Our hydro does a lot more normally, presumably it is low due to the snow and ice.

Either way, that site you linked shows you perfectly why wind above a certain point is very difficult.

It varied today from 950MW to 150MW.

If we had 20x the wind which is our target that would have meant it would have gone from 20GW to 3GW in about 15 hours. Worse yet we need peak power about 4.30 to 6.30 and sometimes wind is at its lowest then.

So not only is wind very expensive compared to gas/coal/nuclear it will also require even more expensive storage. Not to mention winds varying nature makes our backup fossil fuel plants work less efficiently. So indirectly wind emits terrorist CO2

edit:

Oh and tomorrow it is predicted wind will provide <0.1% of our grid requirements. A poor intermittent power source.
--- --- ---
Does the text on wind power agree with each of these statements: (a) peak power is needed from about 4.30 to 6.30; (b) wind costs less than gas, coal or nuclear; (c) wind is predicted to meet over half of the grid requirements tomorrow? For each, reply yes or no and quote the deciding words.
--- --- ---
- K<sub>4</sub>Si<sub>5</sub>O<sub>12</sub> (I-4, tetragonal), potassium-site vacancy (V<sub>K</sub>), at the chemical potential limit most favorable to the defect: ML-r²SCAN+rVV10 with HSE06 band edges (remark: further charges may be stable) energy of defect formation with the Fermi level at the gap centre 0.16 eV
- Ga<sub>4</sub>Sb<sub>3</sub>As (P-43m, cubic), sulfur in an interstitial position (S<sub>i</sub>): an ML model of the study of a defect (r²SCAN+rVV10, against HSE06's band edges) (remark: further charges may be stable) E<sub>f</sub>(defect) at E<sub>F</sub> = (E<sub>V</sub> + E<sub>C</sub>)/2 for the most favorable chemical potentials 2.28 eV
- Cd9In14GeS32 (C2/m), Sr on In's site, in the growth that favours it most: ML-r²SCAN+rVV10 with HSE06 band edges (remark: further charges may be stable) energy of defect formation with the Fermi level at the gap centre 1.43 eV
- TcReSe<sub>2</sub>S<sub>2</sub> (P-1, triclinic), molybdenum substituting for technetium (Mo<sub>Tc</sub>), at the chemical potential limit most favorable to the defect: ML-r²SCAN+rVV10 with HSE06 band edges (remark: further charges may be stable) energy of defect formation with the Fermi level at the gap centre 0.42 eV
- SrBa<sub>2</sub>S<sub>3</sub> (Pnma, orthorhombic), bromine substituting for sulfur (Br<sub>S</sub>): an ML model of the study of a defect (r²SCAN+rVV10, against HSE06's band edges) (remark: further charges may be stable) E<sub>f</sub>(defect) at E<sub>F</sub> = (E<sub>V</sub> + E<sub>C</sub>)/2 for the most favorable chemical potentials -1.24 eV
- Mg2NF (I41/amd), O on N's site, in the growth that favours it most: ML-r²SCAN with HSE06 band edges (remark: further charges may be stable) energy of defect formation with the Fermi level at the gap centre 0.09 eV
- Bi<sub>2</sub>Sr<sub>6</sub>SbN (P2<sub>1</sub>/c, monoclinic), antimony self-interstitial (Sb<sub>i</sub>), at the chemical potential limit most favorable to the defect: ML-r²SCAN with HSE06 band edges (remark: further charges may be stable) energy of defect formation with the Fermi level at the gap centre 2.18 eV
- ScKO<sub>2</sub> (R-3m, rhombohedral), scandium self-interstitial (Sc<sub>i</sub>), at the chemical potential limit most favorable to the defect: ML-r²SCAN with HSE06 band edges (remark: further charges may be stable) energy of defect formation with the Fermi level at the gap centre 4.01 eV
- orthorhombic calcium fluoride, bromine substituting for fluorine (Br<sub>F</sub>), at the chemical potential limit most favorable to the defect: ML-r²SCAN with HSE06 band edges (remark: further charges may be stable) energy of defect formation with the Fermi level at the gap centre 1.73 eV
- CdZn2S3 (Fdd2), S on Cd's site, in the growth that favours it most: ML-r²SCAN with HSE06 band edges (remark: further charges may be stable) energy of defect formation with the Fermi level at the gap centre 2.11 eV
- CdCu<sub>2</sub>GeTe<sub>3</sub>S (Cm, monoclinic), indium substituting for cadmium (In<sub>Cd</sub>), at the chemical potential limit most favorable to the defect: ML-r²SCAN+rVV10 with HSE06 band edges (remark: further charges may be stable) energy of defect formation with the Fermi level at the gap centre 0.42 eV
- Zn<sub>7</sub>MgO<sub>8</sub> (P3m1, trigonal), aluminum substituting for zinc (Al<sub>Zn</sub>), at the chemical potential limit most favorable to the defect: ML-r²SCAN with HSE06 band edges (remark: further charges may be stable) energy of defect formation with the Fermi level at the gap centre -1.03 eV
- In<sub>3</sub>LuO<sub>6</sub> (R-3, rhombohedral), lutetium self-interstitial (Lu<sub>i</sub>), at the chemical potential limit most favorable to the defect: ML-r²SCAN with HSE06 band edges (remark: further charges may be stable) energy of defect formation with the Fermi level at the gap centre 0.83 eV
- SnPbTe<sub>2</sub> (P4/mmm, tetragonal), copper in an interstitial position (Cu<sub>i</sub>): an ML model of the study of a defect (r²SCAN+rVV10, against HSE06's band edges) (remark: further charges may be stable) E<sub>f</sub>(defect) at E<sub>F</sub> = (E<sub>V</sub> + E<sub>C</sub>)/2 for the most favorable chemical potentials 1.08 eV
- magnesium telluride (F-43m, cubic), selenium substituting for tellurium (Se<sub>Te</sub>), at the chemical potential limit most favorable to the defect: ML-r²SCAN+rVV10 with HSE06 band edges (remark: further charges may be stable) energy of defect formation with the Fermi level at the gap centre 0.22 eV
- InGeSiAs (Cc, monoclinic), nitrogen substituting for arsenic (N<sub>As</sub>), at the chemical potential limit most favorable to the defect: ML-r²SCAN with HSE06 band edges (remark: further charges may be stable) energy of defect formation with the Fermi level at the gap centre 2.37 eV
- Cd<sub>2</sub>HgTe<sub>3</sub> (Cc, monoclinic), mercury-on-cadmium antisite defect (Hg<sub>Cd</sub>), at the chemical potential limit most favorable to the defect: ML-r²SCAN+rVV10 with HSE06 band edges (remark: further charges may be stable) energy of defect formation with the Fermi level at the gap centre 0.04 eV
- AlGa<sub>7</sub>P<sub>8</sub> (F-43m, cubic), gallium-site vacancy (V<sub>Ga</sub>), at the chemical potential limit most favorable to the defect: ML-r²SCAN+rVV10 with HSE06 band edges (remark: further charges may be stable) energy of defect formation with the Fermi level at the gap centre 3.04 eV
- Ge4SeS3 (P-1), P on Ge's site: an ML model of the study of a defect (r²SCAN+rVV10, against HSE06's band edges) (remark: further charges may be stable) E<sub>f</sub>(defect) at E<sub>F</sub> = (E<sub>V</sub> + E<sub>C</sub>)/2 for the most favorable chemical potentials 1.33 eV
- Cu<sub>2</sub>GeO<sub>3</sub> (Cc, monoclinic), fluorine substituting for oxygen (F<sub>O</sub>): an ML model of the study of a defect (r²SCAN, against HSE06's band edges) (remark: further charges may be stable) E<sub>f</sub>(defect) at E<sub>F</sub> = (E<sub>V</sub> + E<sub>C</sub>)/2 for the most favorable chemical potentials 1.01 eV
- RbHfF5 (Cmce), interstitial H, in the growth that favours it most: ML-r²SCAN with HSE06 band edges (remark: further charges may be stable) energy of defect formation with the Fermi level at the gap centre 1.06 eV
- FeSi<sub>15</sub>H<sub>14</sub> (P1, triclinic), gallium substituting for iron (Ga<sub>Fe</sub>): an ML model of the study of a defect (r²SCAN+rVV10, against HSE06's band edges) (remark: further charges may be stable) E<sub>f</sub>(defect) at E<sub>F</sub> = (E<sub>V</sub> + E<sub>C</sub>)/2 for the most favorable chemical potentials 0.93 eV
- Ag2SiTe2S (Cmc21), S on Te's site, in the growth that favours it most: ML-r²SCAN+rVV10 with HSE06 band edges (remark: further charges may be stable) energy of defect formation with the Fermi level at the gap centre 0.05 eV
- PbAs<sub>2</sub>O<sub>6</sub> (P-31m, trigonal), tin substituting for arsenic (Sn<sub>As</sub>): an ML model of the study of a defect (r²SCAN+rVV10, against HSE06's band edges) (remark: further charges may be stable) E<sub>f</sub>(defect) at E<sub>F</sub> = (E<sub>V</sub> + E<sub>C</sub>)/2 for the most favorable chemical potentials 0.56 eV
--- --- ---
→ Response for this exercise
(a) Yes: "we need peak power about 4.30 to 6.30".
(b) No: "wind very expensive compared to gas/coal/nuclear".
(c) No: "tomorrow it is predicted wind will provide <0.1% of our grid requirements".